PROMPT
All that should be output is the block of lines below from the line with "NH2NH adsorbed on" to the line with "limits) 5.07 J/m²", both included, exactly as written.

Collected data entries
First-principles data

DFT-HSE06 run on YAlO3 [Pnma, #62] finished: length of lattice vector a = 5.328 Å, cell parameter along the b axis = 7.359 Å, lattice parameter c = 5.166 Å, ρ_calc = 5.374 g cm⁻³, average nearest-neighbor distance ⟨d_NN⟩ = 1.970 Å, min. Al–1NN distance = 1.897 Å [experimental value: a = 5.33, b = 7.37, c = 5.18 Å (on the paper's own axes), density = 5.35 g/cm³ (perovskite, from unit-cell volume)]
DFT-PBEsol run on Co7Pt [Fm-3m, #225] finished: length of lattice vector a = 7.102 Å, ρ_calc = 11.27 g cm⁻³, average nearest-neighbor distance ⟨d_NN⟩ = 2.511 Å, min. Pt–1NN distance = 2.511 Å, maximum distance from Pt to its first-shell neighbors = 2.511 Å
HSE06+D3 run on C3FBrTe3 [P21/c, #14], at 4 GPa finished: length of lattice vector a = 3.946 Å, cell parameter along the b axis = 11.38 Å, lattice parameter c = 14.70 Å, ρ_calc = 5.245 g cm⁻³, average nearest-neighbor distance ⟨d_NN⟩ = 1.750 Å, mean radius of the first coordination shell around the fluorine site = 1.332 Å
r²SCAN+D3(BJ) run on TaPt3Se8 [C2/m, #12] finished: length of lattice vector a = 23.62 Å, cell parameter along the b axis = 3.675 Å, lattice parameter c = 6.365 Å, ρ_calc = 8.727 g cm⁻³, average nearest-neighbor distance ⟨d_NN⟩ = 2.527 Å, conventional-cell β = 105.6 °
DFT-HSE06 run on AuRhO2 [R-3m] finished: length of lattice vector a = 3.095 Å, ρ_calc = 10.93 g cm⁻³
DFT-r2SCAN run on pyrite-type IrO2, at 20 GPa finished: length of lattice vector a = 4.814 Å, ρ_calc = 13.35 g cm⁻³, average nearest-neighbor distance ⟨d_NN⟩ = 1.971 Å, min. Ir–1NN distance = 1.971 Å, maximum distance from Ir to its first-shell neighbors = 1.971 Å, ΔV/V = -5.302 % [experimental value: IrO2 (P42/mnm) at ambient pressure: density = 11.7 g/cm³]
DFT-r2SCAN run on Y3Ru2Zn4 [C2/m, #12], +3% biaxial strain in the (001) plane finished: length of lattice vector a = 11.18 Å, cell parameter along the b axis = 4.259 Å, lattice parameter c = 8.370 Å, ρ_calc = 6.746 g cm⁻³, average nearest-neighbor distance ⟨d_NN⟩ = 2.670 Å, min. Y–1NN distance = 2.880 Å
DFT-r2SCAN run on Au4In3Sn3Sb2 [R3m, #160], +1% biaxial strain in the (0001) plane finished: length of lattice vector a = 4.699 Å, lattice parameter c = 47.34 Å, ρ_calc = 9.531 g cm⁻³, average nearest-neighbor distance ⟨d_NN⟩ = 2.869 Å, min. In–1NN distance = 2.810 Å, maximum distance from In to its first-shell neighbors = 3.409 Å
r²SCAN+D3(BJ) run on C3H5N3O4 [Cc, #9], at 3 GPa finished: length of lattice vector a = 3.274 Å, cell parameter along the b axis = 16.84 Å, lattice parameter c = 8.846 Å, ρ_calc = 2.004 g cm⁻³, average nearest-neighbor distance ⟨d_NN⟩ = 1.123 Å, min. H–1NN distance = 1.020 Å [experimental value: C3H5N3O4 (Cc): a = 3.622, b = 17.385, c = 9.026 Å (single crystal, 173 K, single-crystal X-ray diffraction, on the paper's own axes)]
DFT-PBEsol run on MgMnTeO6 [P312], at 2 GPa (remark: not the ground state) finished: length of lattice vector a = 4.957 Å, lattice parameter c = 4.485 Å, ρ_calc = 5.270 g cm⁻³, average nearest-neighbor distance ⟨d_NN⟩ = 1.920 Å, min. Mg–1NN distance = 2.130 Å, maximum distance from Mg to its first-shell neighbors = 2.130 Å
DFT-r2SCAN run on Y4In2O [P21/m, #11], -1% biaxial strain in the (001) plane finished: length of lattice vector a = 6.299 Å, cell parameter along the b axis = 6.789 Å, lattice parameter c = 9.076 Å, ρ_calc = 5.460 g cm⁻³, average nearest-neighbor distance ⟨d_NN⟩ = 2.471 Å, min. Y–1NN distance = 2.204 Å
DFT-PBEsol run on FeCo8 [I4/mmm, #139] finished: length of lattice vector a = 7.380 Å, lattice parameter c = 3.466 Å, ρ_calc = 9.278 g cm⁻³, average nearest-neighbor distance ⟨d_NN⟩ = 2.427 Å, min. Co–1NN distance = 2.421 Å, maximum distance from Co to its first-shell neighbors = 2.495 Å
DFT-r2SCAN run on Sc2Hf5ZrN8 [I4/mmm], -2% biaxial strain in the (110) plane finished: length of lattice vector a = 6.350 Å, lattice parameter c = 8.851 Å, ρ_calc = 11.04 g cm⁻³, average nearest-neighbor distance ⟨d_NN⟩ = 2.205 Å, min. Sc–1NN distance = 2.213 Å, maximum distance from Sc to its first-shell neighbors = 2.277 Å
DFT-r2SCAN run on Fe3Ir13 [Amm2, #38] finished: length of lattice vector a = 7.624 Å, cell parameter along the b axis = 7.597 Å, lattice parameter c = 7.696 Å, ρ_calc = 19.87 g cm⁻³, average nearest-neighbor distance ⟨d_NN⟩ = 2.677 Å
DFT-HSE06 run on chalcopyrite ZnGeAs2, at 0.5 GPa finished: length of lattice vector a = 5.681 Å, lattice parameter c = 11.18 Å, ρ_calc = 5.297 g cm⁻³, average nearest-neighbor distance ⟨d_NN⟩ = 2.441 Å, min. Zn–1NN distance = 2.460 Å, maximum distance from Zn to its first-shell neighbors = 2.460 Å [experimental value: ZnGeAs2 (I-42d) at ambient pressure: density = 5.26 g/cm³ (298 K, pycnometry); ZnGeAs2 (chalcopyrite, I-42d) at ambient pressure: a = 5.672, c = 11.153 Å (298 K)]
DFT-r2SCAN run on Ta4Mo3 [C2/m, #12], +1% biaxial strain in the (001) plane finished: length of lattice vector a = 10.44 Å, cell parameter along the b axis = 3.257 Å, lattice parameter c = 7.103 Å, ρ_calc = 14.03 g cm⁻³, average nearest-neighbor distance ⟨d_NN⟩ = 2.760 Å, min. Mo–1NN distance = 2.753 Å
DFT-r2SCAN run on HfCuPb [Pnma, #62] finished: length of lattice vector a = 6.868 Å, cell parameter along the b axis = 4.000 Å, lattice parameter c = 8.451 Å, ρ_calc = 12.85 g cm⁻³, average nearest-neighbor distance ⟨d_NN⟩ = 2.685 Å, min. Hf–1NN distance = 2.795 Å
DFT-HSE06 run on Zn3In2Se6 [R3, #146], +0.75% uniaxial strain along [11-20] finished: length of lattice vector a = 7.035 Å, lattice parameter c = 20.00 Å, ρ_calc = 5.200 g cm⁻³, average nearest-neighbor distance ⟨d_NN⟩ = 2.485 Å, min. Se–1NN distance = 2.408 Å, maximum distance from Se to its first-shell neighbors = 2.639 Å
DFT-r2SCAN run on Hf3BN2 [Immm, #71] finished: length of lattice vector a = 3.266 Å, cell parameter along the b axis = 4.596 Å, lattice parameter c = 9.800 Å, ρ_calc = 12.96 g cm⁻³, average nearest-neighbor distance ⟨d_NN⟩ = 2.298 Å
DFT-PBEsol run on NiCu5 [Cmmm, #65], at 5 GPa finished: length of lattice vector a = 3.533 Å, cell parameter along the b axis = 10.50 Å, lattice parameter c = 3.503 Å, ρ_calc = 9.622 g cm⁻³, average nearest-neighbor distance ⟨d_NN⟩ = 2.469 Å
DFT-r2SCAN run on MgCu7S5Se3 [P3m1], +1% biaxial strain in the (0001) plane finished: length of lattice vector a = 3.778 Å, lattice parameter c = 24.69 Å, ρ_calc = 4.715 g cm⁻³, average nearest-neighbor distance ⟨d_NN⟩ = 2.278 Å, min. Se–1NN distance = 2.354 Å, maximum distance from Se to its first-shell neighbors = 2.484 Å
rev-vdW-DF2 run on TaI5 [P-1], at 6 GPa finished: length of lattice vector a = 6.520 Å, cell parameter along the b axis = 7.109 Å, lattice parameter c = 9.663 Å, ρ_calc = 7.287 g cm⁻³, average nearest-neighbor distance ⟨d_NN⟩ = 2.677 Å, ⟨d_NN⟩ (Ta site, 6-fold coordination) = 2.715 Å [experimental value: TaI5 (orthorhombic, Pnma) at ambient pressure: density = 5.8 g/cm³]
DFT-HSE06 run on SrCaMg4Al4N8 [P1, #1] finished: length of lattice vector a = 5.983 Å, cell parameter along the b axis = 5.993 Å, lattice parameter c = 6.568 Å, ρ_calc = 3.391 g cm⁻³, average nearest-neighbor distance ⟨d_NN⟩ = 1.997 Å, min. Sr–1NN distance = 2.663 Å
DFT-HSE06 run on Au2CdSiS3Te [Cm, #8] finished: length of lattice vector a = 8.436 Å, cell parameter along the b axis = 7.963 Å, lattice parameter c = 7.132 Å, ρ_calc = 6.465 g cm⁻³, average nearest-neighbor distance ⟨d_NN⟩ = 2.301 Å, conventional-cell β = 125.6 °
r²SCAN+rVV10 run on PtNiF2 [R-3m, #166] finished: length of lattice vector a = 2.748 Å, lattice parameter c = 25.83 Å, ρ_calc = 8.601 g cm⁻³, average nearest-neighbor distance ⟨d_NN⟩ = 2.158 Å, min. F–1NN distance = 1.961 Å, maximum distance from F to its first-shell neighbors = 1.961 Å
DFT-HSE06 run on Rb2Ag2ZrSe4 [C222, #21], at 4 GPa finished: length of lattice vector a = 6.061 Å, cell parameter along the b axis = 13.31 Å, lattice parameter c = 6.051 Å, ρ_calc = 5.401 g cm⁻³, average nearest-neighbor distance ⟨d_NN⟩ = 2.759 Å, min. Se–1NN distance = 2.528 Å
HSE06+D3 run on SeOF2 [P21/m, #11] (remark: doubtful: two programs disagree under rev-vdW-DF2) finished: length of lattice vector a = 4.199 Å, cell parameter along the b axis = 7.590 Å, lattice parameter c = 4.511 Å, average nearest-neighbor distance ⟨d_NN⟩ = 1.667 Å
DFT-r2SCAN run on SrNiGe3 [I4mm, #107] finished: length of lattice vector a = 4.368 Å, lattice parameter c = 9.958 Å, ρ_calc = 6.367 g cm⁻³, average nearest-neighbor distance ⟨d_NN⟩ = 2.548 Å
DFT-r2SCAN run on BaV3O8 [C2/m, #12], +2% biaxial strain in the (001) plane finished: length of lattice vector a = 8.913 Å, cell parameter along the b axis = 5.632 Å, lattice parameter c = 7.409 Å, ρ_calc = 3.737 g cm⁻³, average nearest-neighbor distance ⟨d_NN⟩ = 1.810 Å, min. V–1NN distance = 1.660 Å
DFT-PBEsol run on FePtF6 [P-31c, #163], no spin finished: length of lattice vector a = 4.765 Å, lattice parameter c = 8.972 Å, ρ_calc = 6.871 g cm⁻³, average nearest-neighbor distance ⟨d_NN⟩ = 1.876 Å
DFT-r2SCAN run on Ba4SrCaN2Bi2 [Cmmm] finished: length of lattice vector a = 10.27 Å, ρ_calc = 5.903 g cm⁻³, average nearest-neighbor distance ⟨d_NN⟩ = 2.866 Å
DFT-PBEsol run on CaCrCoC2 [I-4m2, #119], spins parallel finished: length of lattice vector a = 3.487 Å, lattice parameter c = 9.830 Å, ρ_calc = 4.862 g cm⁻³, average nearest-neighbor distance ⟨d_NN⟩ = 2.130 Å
==
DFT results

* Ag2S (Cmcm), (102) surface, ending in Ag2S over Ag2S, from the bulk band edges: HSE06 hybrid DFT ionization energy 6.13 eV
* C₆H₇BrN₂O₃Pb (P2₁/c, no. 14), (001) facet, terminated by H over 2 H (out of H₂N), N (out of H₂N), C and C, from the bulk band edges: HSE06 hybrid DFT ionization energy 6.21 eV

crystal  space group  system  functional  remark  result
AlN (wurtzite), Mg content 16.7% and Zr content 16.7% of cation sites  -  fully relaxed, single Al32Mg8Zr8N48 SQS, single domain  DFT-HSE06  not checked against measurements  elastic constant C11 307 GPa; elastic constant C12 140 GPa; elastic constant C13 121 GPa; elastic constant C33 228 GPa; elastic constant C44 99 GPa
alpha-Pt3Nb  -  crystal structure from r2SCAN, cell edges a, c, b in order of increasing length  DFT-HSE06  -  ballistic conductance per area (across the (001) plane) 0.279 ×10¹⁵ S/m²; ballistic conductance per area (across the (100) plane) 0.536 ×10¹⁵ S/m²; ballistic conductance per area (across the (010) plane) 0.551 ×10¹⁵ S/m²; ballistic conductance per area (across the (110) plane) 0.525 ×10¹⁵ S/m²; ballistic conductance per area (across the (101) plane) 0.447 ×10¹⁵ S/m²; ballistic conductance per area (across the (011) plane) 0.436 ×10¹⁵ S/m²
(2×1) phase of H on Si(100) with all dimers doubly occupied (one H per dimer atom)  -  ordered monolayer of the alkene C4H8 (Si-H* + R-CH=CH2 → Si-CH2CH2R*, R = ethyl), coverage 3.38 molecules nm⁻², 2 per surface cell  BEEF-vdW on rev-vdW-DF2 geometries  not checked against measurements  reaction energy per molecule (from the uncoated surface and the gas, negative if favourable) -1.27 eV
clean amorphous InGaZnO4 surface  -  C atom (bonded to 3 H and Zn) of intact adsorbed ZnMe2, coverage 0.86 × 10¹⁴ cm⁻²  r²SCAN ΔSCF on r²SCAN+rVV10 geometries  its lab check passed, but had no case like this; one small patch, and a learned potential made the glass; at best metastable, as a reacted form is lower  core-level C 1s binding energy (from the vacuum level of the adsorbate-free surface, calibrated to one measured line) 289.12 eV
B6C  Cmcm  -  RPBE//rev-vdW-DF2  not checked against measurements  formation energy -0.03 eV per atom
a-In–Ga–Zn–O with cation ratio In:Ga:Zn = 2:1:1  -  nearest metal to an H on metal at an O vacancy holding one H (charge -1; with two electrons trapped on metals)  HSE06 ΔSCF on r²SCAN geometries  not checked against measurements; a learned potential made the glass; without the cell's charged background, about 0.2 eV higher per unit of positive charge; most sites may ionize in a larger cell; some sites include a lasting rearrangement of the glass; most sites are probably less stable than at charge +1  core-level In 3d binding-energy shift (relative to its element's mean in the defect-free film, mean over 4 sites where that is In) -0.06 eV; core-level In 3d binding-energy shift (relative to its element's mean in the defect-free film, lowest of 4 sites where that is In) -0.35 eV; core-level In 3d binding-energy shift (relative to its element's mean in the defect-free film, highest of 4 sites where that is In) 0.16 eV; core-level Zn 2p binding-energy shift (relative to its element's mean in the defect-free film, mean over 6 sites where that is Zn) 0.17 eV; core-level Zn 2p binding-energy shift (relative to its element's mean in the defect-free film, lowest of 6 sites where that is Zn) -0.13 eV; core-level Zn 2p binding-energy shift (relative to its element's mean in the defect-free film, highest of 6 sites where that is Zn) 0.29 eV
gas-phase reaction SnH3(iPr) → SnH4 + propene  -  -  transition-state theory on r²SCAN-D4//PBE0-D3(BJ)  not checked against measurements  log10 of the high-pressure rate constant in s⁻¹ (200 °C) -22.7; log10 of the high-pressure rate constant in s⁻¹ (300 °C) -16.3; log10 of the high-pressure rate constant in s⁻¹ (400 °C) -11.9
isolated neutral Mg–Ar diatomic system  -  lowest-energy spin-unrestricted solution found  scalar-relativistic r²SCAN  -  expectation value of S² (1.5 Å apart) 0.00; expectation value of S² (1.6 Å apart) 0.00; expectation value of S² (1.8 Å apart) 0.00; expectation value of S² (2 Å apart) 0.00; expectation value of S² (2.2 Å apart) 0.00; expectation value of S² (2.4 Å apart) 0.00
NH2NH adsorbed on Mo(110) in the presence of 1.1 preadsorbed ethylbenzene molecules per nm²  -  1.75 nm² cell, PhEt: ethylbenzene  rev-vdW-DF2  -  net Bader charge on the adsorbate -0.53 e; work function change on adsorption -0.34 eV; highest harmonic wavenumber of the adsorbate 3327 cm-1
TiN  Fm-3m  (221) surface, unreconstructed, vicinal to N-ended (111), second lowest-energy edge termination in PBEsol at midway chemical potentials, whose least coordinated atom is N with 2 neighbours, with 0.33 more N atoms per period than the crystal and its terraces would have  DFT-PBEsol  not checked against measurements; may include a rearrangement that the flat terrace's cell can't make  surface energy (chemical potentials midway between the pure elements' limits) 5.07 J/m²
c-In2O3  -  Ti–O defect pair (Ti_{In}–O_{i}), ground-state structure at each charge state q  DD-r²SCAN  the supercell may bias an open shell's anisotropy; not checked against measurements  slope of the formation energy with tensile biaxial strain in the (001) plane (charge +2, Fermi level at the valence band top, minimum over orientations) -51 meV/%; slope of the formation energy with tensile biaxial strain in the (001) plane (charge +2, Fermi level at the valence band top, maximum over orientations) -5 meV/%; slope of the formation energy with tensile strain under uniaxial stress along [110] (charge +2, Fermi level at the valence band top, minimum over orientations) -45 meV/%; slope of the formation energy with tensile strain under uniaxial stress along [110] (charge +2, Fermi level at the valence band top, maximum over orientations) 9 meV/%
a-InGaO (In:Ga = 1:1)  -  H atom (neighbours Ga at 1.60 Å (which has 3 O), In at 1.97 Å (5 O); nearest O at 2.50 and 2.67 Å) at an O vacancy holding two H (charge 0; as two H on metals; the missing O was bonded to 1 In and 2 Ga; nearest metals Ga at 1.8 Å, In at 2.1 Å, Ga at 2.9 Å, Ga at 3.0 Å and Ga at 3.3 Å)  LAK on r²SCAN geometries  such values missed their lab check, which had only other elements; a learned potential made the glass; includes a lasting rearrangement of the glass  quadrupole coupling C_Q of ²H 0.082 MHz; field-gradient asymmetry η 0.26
* * *
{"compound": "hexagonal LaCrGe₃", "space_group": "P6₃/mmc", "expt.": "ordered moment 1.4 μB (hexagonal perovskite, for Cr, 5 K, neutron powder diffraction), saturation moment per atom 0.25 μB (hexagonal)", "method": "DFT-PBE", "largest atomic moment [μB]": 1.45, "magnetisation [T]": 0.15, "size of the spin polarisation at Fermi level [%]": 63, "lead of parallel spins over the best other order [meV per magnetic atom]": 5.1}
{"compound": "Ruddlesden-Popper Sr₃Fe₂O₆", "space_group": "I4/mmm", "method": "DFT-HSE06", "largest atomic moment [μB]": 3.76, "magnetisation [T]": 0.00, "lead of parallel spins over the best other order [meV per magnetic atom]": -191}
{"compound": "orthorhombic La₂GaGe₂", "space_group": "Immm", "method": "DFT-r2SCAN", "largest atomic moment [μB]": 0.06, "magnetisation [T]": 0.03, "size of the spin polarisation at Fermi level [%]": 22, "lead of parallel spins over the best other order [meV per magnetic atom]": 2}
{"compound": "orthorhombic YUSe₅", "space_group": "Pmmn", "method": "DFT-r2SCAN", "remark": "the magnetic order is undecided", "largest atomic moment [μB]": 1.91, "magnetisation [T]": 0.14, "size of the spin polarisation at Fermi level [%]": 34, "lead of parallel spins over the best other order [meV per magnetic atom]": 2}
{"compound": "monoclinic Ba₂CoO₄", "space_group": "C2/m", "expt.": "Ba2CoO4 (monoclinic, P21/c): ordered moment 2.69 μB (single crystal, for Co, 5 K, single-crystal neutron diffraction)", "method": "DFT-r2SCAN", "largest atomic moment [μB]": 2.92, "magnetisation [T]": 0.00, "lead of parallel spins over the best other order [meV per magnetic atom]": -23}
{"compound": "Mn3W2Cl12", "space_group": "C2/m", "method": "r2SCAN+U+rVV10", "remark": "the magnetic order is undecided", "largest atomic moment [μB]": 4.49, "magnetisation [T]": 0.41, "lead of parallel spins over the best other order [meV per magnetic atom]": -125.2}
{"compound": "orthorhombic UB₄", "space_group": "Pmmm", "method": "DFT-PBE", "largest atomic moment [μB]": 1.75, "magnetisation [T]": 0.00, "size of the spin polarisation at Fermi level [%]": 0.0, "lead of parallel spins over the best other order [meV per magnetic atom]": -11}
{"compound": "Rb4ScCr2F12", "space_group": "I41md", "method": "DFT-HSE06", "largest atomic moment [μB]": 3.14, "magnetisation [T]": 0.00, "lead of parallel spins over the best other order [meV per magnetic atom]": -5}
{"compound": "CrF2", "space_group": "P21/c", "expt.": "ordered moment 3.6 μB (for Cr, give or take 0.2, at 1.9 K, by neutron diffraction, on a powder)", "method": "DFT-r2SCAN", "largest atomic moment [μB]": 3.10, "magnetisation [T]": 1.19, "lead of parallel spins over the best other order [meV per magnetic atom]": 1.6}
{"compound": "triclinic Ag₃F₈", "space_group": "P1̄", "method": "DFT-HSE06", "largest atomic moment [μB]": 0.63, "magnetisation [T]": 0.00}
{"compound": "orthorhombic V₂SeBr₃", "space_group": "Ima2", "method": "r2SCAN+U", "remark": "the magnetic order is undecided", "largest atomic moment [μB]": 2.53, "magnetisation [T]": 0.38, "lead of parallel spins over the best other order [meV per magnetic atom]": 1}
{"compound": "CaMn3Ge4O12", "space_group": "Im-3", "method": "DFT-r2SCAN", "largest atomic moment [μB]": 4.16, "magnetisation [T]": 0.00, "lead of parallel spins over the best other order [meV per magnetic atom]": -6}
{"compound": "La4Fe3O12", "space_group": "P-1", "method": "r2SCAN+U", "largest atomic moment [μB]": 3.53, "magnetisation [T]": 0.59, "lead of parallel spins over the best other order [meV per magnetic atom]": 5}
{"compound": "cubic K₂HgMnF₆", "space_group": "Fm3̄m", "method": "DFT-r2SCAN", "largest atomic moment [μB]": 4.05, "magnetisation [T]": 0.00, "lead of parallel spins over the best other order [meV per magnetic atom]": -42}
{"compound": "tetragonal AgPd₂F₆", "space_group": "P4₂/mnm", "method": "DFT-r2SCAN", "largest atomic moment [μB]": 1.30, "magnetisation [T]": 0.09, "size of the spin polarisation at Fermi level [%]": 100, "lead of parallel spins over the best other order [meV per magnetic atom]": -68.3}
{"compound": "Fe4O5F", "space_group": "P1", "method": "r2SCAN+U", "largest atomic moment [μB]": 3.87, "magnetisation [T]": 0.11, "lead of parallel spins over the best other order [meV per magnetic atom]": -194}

EXPECTED ANSWER
NH2NH adsorbed on Mo(110) in the presence of 1.1 preadsorbed ethylbenzene molecules per nm²  -  1.75 nm² cell, PhEt: ethylbenzene  rev-vdW-DF2  -  net Bader charge on the adsorbate -0.53 e; work function change on adsorption -0.34 eV; highest harmonic wavenumber of the adsorbate 3327 cm-1
TiN  Fm-3m  (221) surface, unreconstructed, vicinal to N-ended (111), second lowest-energy edge termination in PBEsol at midway chemical potentials, whose least coordinated atom is N with 2 neighbours, with 0.33 more N atoms per period than the crystal and its terraces would have  DFT-PBEsol  not checked against measurements; may include a rearrangement that the flat terrace's cell can't make  surface energy (chemical potentials midway between the pure elements' limits) 5.07 J/m²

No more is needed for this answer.